FOR IMMEDIATE RELEASE
TORONTO, ON – The Ontario Student Trustees’ Association – l’Association des élèves conseillers et conseillères de l’Ontario (OSTA-AECO) encourages the Ministry of Education, the Ontario Public School Board Association (OPSBA), and the Ontario Secondary School Teacher’s Federation (OSSTF) to put students first in coming to an agreement on teacher contracts.
OSTA-AECO has met with all three parties, and appreciates the value they put on student achievement, and student voice in the bargaining process. OPSBA President Michael Barrett said “Our collective agreements must build public confidence by reducing barriers that impede learning conditions in schools and enhance student achievement, learning and well-being,”
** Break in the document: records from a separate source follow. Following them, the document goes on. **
Computed values

PBEsol + non-self-consistent spin-orbit coupling on rescaled r2SCAN geometries gives a freestanding 1.16 nm thick membrane with (100) surface orientation, made of Ir (iridium) (Fm-3m, No. 225) (6 atomic layers, with 6.7 H atoms/nm² adsorbed in an ordered layer on the top face, 300 K, current along [001]) (remark: not checked against measurements) a width-normalized ballistic conductance at ΔE_F = -0.2 eV of 19.6 G₀/nm, a width-normalized ballistic conductance at ΔE_F = -0.1 eV of 18.9 G₀/nm, a width-normalized ballistic conductance at ΔE_F = +0.1 eV of 19.8 G₀/nm and a width-normalized ballistic conductance at ΔE_F = +0.2 eV of 19.7 G₀/nm.
RPBE on rescaled r2SCAN geometries predicts that a freestanding 2.34 nm thick membrane with (110) surface orientation, made of Ta (tantalum metal) (Im-3m, No. 229) (10 atomic layers, 300 K, current along [1-1-1]) (remark: not checked against measurements) has a width-normalized ballistic conductance of 41.9 G₀/nm, a conductance per unit cross-section in the ballistic limit of 1.37 ×10¹⁵ S/m², a ballistic G/A as a fraction of the bulk value of 0.813 and a σ/σ_bulk (same constant τ) of 0.655.
RPBE on rescaled r2SCAN geometries predicts that a free-standing 0.88 nm thick (110) film of Cu (Fm-3m) (7 atomic layers, 300 K, current along [001]) (remark: not checked against measurements) has a width-normalized ballistic conductance at ΔE_F = -0.2 eV of 10.6 G₀/nm, a width-normalized ballistic conductance at ΔE_F = -0.1 eV of 10.6 G₀/nm, a width-normalized ballistic conductance at ΔE_F = +0.1 eV of 10.9 G₀/nm and a width-normalized ballistic conductance at ΔE_F = +0.2 eV of 11.0 G₀/nm.
RPBE on rescaled r2SCAN geometries gives a free-standing 0.66 nm thick (100) film of CoSi (P213) (12 atomic layers, both faces Co/Si-terminated and cut 1.32 Å above the next Co/Si layer, 300 K, current along the more conductive in-plane <100> axis) (remark: not checked against measurements; functionals differ widely on its moments) a width-normalized ballistic conductance at ΔE_F = -0.2 eV of 3.48 G₀/nm, a width-normalized ballistic conductance at ΔE_F = -0.1 eV of 4.77 G₀/nm, a width-normalized ballistic conductance at ΔE_F = +0.1 eV of 3.38 G₀/nm and a width-normalized ballistic conductance at ΔE_F = +0.2 eV of 3.54 G₀/nm.
PBEsol on rescaled r2SCAN geometries predicts that a freestanding 0.46 nm thick membrane with (100) surface orientation, made of ZrN (zirconium mononitride) (Fm-3m, No. 225) (2 atomic layers, 300 K, current along [011]) (remark: not checked against measurements) has a width-normalized ballistic conductance of 7.76 G₀/nm, a conductance per unit cross-section in the ballistic limit of 1.32 ×10¹⁵ S/m², a ballistic G/A as a fraction of the bulk value of 1.15 and a σ/σ_bulk (same constant τ) of 0.920.
PBEsol + non-self-consistent spin-orbit coupling on rescaled r2SCAN geometries gives a freestanding 0.31 nm thick membrane with (010) surface orientation, made of RhSi (rhodium monosilicide) (Pnma, No. 62) (2 atomic layers, 300 K, current along [001]) (remark: not checked against measurements; very sensitive to the Fermi level) a width-normalized ballistic conductance of 2.12 G₀/nm, a conductance per unit cross-section in the ballistic limit of 0.534 ×10¹⁵ S/m², a ballistic G/A as a fraction of the bulk value of 2.27 and a σ/σ_bulk (same constant τ) of 2.28.
DFT (r2SCAN) gives a freestanding 0.51 nm thick membrane with (10-10) surface orientation, made of WC (tungsten monocarbide) (P-6m2, No. 187) (4 atomic layers, unlike faces with the top one C-terminated, 300 K, current along [1-210]) (remark: not checked against measurements; magnetic here, unlike the bulk, perhaps spuriously; functionals differ widely on its moments) a width-normalized ballistic conductance of 8.45 G₀/nm, a conductance per unit cross-section in the ballistic limit of 1.30 ×10¹⁵ S/m², a ballistic G/A as a fraction of the bulk value of 4.90, a σ/σ_bulk (same constant τ) of 5.00 and a percentage of ballistic conductance carried by majority-spin electrons of 51 %.
DFT (r2SCAN) predicts that a freestanding 0.71 nm thick membrane with (111) surface orientation, made of Al3Sc (scandium trialuminide) (Pm-3m, No. 221) (3 atomic layers, with 3.5 Cl atoms/nm² adsorbed in an ordered layer on the top face, 300 K, current along [10-1]) (remark: not checked against measurements) has a width-normalized ballistic conductance at ΔE_F = -0.2 eV of 3.16 G₀/nm, a width-normalized ballistic conductance at ΔE_F = -0.1 eV of 2.36 G₀/nm, a width-normalized ballistic conductance at ΔE_F = +0.1 eV of 3.49 G₀/nm and a width-normalized ballistic conductance at ΔE_F = +0.2 eV of 3.32 G₀/nm.
DFT (r2SCAN) predicts that a freestanding 1.82 nm thick membrane with (110) surface orientation, made of NiAl (nickel monoaluminide) (Pm-3m, No. 221) (9 atomic layers, with 8.6 O atoms/nm² adsorbed in an ordered layer on the top face, 300 K, current along [1-10]) (remark: not checked against measurements) has a width-normalized ballistic conductance at ΔE_F = -0.2 eV of 12.5 G₀/nm, a width-normalized ballistic conductance at ΔE_F = -0.1 eV of 13.1 G₀/nm, a width-normalized ballistic conductance at ΔE_F = +0.1 eV of 13.5 G₀/nm and a width-normalized ballistic conductance at ΔE_F = +0.2 eV of 13.3 G₀/nm.
DFT (r2SCAN) predicts that a free-standing 0.64 nm thick (001) film of TiSi2 (Fddd) (with a the shortest axis and c the longest, 3 atomic layers, with 5.1 N atoms/nm² adsorbed in an ordered layer on the top face, 300 K, current along [100]) (remark: not checked against measurements) has a width-normalized ballistic conductance at ΔE_F = -0.2 eV of 4.04 G₀/nm, a width-normalized ballistic conductance at ΔE_F = -0.1 eV of 3.62 G₀/nm, a width-normalized ballistic conductance at ΔE_F = +0.1 eV of 3.69 G₀/nm and a width-normalized ballistic conductance at ΔE_F = +0.2 eV of 4.64 G₀/nm.
RPBE on rescaled r2SCAN geometries predicts that a freestanding 1.13 nm thick membrane with (110) surface orientation, made of MoSi2 (moly disilicide) (I4/mmm, No. 139) (5 atomic layers, with 5.6 F atoms/nm² adsorbed in an ordered layer on the top face, 300 K, current along [1-1-1]) (remark: not checked against measurements) has a width-normalized ballistic conductance at ΔE_F = -0.2 eV of 7.44 G₀/nm, a width-normalized ballistic conductance at ΔE_F = -0.1 eV of 5.34 G₀/nm, a width-normalized ballistic conductance at ΔE_F = +0.1 eV of 4.01 G₀/nm and a width-normalized ballistic conductance at ΔE_F = +0.2 eV of 4.89 G₀/nm.
RPBE on rescaled r2SCAN geometries predicts that a free-standing 0.62 nm thick (100) film of Au (Fm-3m) (3 atomic layers, 300 K, current along [011]) (remark: not checked against measurements) has a width-normalized ballistic conductance of 7.44 G₀/nm, a conductance per unit cross-section in the ballistic limit of 0.915 ×10¹⁵ S/m², a ballistic G/A as a fraction of the bulk value of 1.05 and a σ/σ_bulk (same constant τ) of 1.08.
PBEsol on rescaled r2SCAN geometries predicts that a freestanding 0.21 nm thick membrane with (110) surface orientation, made of IrAl (Pm-3m, No. 221) (1 atomic layer, 300 K, current along [001]) (remark: not checked against measurements) has a width-normalized ballistic conductance at ΔE_F = -0.2 eV of 5.37 G₀/nm, a width-normalized ballistic conductance at ΔE_F = -0.1 eV of 5.30 G₀/nm, a width-normalized ballistic conductance at ΔE_F = +0.1 eV of 4.75 G₀/nm and a width-normalized ballistic conductance at ΔE_F = +0.2 eV of 3.46 G₀/nm.
PBEsol on rescaled r2SCAN geometries gives a freestanding 0.56 nm thick membrane with (001) surface orientation, made of NiSi (nickel monosilicide) (Pnma, No. 62) (8 atomic layers, both faces Si-terminated and cut 0.59 Å above the next Ni layer, 300 K, current along [010]) (remark: not checked against measurements; a slightly lower magnetic state may exist) a width-normalized ballistic conductance at ΔE_F = -0.2 eV of 4.92 G₀/nm, a width-normalized ballistic conductance at ΔE_F = -0.1 eV of 6.60 G₀/nm, a width-normalized ballistic conductance at ΔE_F = +0.1 eV of 6.50 G₀/nm and a width-normalized ballistic conductance at ΔE_F = +0.2 eV of 6.22 G₀/nm.
PBEsol + non-self-consistent spin-orbit coupling on rescaled r2SCAN geometries gives a freestanding 0.7 nm thick membrane with (110) surface orientation, made of Nb (niobium metal) (Im-3m, No. 229) (3 atomic layers, 300 K, current along [1-1-1]) (remark: not checked against measurements) a width-normalized ballistic conductance at ΔE_F = -0.2 eV of 13.6 G₀/nm, a width-normalized ballistic conductance at ΔE_F = -0.1 eV of 13.5 G₀/nm, a width-normalized ballistic conductance at ΔE_F = +0.1 eV of 13.5 G₀/nm and a width-normalized ballistic conductance at ΔE_F = +0.2 eV of 13.4 G₀/nm.
DFT (r2SCAN) predicts that a freestanding 1.04 nm thick membrane with (100) surface orientation, made of RuAl (ruthenium monoaluminide) (Pm-3m, No. 221) (7 atomic layers, both faces Al-terminated, with 5.6 N atoms/nm² adsorbed in an ordered layer on the top face, 300 K, current along [010]) (remark: not checked against measurements) has a width-normalized ballistic conductance of 7.56 G₀/nm, a conductance per unit cross-section in the ballistic limit of 0.561 ×10¹⁵ S/m², a ballistic G/A as a fraction of the bulk value of 0.443, a σ/σ_bulk (same constant τ) of 0.477 and a G_bal/G_bal,clean along the same crystal direction of 0.742.
DFT (r2SCAN) predicts that a freestanding 1.77 nm thick membrane with (001) surface orientation, made of NbAs (niobium monoarsenide) (I4_1md, No. 109) (12 atomic layers, unlike faces with the top one Nb-terminated, with 8.3 N atoms/nm² adsorbed in an ordered layer on the top face, 300 K, current along the less conductive in-plane <100> axis) (remark: not checked against measurements) has a width-normalized ballistic conductance of 6.02 G₀/nm, a conductance per unit cross-section in the ballistic limit of 0.264 ×10¹⁵ S/m², a ballistic G/A as a fraction of the bulk value of 5.23 and a σ/σ_bulk (same constant τ) of 4.11.
RPBE on rescaled r2SCAN geometries predicts that a freestanding 0.19 nm thick membrane with (100) surface orientation, made of Mo3Al (Pm-3n, No. 223) (1 atomic layer, both faces Al/Mo-terminated, 300 K, current along the more conductive in-plane <100> axis) (remark: not checked against measurements; functionals differ widely on its moments; very sensitive to the Fermi level) has a width-normalized ballistic conductance of 4.54 G₀/nm, a conductance per unit cross-section in the ballistic limit of 1.88 ×10¹⁵ S/m², a ballistic G/A as a fraction of the bulk value of 3.33, a σ/σ_bulk (same constant τ) of 6.90 and a fraction of the ballistic conductance carried by the more conductive spin channel of 50 %.
r2SCAN on rescaled PBEsol geometries gives a freestanding 0.42 nm thick membrane with (100) surface orientation, made of CoAl (cobalt monoaluminide) (Pm-3m, No. 221) (3 atomic layers, both faces Al-terminated, 300 K, current along [010]) (remark: not checked against measurements) a width-normalized ballistic conductance of 5.35 G₀/nm, a conductance per unit cross-section in the ballistic limit of 0.979 ×10¹⁵ S/m², a ballistic G/A as a fraction of the bulk value of 2.35, a σ/σ_bulk (same constant τ) of 3.72 and a percentage of ballistic conductance carried by majority-spin electrons of 85 %.
DFT (r2SCAN) gives a freestanding 1.12 nm thick membrane with (110) surface orientation, made of Mo (molybdenum) (Im-3m, No. 229) (5 atomic layers, with 7.1 H atoms/nm² adsorbed in an ordered layer on the top face, 300 K, current along [1-1-1]) (remark: not checked against measurements) a width-normalized ballistic conductance of 16.8 G₀/nm, a conductance per unit cross-section in the ballistic limit of 1.16 ×10¹⁵ S/m², a ballistic G/A as a fraction of the bulk value of 0.967, a σ/σ_bulk (same constant τ) of 0.669 and a G_bal/G_bal,clean along the same crystal direction of 0.877.
RPBE on rescaled r2SCAN geometries predicts that a freestanding 1.1 nm thick membrane with (11-20) surface orientation, made of Os (osmium) (P6_3/mmc, No. 194) (8 atomic layers, 300 K, current along [1-100]) (remark: not checked against measurements; the relaxation wasn't fully converged; functionals differ widely on its moments) has a width-normalized ballistic conductance of 10.3 G₀/nm, a conductance per unit cross-section in the ballistic limit of 0.722 ×10¹⁵ S/m², a ballistic G/A as a fraction of the bulk value of 0.646 and a σ/σ_bulk (same constant τ) of 0.211.
DFT (r2SCAN) predicts that a freestanding 0.66 nm thick membrane with (100) surface orientation, made of TaP (tantalum monophosphide) (I4_1md, No. 109) (4 atomic layers, 300 K, current along [001]) (remark: not checked against measurements) has a width-normalized ballistic conductance at ΔE_F = -0.2 eV of 1.60 G₀/nm, a width-normalized ballistic conductance at ΔE_F = -0.1 eV of 1.23 G₀/nm, a width-normalized ballistic conductance at ΔE_F = +0.1 eV of 2.13 G₀/nm and a width-normalized ballistic conductance at ΔE_F = +0.2 eV of 2.77 G₀/nm.
PBEsol + non-self-consistent spin-orbit coupling on rescaled r2SCAN geometries predicts that a freestanding 0.43 nm thick membrane with (110) surface orientation, made of Mo3Si (trimolybdenum silicide) (Pm-3n, No. 223) (5 atomic layers, both faces Si-terminated, 300 K, current along [1-10]) (remark: not checked against measurements) has a width-normalized ballistic conductance at ΔE_F = -0.2 eV of 4.85 G₀/nm, a width-normalized ballistic conductance at ΔE_F = -0.1 eV of 4.38 G₀/nm, a width-normalized ballistic conductance at ΔE_F = +0.1 eV of 3.38 G₀/nm and a width-normalized ballistic conductance at ΔE_F = +0.2 eV of 3.66 G₀/nm.
RPBE on rescaled r2SCAN geometries predicts that a freestanding 0.41 nm thick membrane with (100) surface orientation, made of Ag (elemental silver) (Fm-3m, No. 225) (2 atomic layers, 300 K, current along [001]) (remark: not checked against measurements) has a width-normalized ballistic conductance at ΔE_F = -0.2 eV of 4.97 G₀/nm, a width-normalized ballistic conductance at ΔE_F = -0.1 eV of 5.09 G₀/nm, a width-normalized ballistic conductance at ΔE_F = +0.1 eV of 5.30 G₀/nm and a width-normalized ballistic conductance at ΔE_F = +0.2 eV of 5.40 G₀/nm.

Trevor Sookraj, OSTA-AECO President and Peel District School Board Student Trustee, comments “We recognize that collective bargaining can be a tedious process, and we appreciate that OPSBA, OSSTF, and the Ministry of Education have answered student concerns and value our voice. If student well-being is a priority during discussions, we are confident that not only will students return to their classes soon, but also that students will prosper from whatever agreement that three parties come to.”
Durham District School Board secondary students enter their 5th straight week without class, with Rainbow District School Board secondary students into their 4th week, and Peel District School Board secondary students starting their 3rd week. No action has been taken against the other four school boards identified in the initial announcement (Ottawa-Carleton, Lakehead, Halton, and Waterloo).
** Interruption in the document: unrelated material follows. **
Computed values

* InGaZnO4 (amorphous, low density, 5.53 g/cm³), O atom (bonded to 2 In, 1 Ga and 1 Zn; 3.91 Å from the defect) at interstitial H (charge +1; as a hydroxyl; nearest metals Zn at 2.3 Å, Zn at 2.4 Å, In at 2.5 Å, Ga at 2.7 Å and Ga at 3.4 Å): r2SCAN (remark: such values missed their lab check; a learned potential made the glass) ¹⁷O quadrupolar coupling constant C_Q 3.42 MHz, quadrupolar asymmetry parameter ηQ 0.73
* In-Ga-Zn oxide (amorphous, 1:3:2 metal atomic ratio), O atom (bonded to 2 Ga and 1 Zn; 3.01 Å from the defect) at an O vacancy (charge 0; the missing O was bonded to 1 Ga and 3 Zn; nearest metals Zn at 1.4 Å, Ga at 1.6 Å, Zn at 2.0 Å, Zn at 2.0 Å and Ga at 3.1 Å): LAK on r²SCAN geometries (remark: such values missed their lab check; a learned potential made the glass) ¹⁷O quadrupolar coupling constant C_Q 5.10 MHz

Students are largely confused by why strike action has taken place, and struggle to find reasoning behind issues like classroom caps and seniority hiring practices. The Ministry of Education responded to these concerns, stating that looser classroom caps provide more flexibility to administration in providing students with the courses they need, especially in rural areas where even required courses can be difficult to offer due to low enrolment. Teacher unions argue that classroom caps should not be at the central bargaining table, as the caps will differ from one board to another.
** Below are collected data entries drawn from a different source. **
compound	space group	system	theory	remark	result
SnTi2	P63/mmc, no. 194	-	r2SCAN+SOC	doubtful: the average over energy may be far from the value at the Fermi level itself, and can even change the other way	N(E) within ~0.4 eV of EF 0.784 states/eV per atom
Hf5ScN6	C2/m, no. 12	neutral Sc_Hf (site 1 of 3), calculated in a cell of 36 atoms	r2SCAN meta-GGA	-	N(E) within ~0.4 eV of EF 0.278 states/eV per atom
Sn5C3Ge2	P3m1, no. 156	-	DFT (PBEsol)	-	N(E) within ~0.4 eV of EF 0.227 states/eV per atom
Sc6GeS5	C2/m, no. 12	-	r2SCAN meta-GGA	-	N(E) within ~0.4 eV of EF 0.438 states/eV per atom; G_VRH 61.68 GPa; Hill-averaged Young's modulus 153.2 GPa; Poisson's ratio (Hill) 0.242; isotropic aggregate VP 6.894 km s⁻¹; polycrystalline transverse sound velocity 4.024 km s⁻¹
NiAs-type AlP	P63/mmc	-	r2SCAN-L	-	N(E) within ~0.4 eV of EF 0.178 states/eV per atom
Zn3Pt	Pm-3m, no. 221	-	r2SCAN+D3(BJ)	-	N(E) within ~0.4 eV of EF 0.268 states/eV per atom
LaY2AlC	P4/mmm	neutral Al-on-La antisite, 40-atom cell	HSE12s	-	N(E) within ~0.4 eV of EF 0.339 states/eV per atom
Al6NiRu3	Amm2, no. 38	-	r2SCAN-L	-	N(E) within ~0.4 eV of EF 0.336 states/eV per atom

“Our priority during bargaining is the working conditions of our members which translates directly into learning conditions for all students….during this round of bargaining we have been adamant that the recognition of class caps must be maintained and the time teachers have for one on one student assistance cannot be diminished.” said Paul Elliott, President of the OSSTF.
In an effort to answer other questions from students, OSTA-AECO is working collaboratively with the Ministry of Education and OSSTF to develop a strike action fact sheet. Some school boards, such as the Peel District School Board, have already answered the call by creating their own electronic strike action fact sheet, actively updating website information and engaging in frequent social media communication with students.
Though many affected students feel unprepared for post-secondary education and future grades, school boards have released online resources on subject matter for self-directed learning, as has the Ministry of Education. The Ministry is also investigating summer preparatory courses offered by universities and colleges, to ensure incoming students are achieving to their full potential.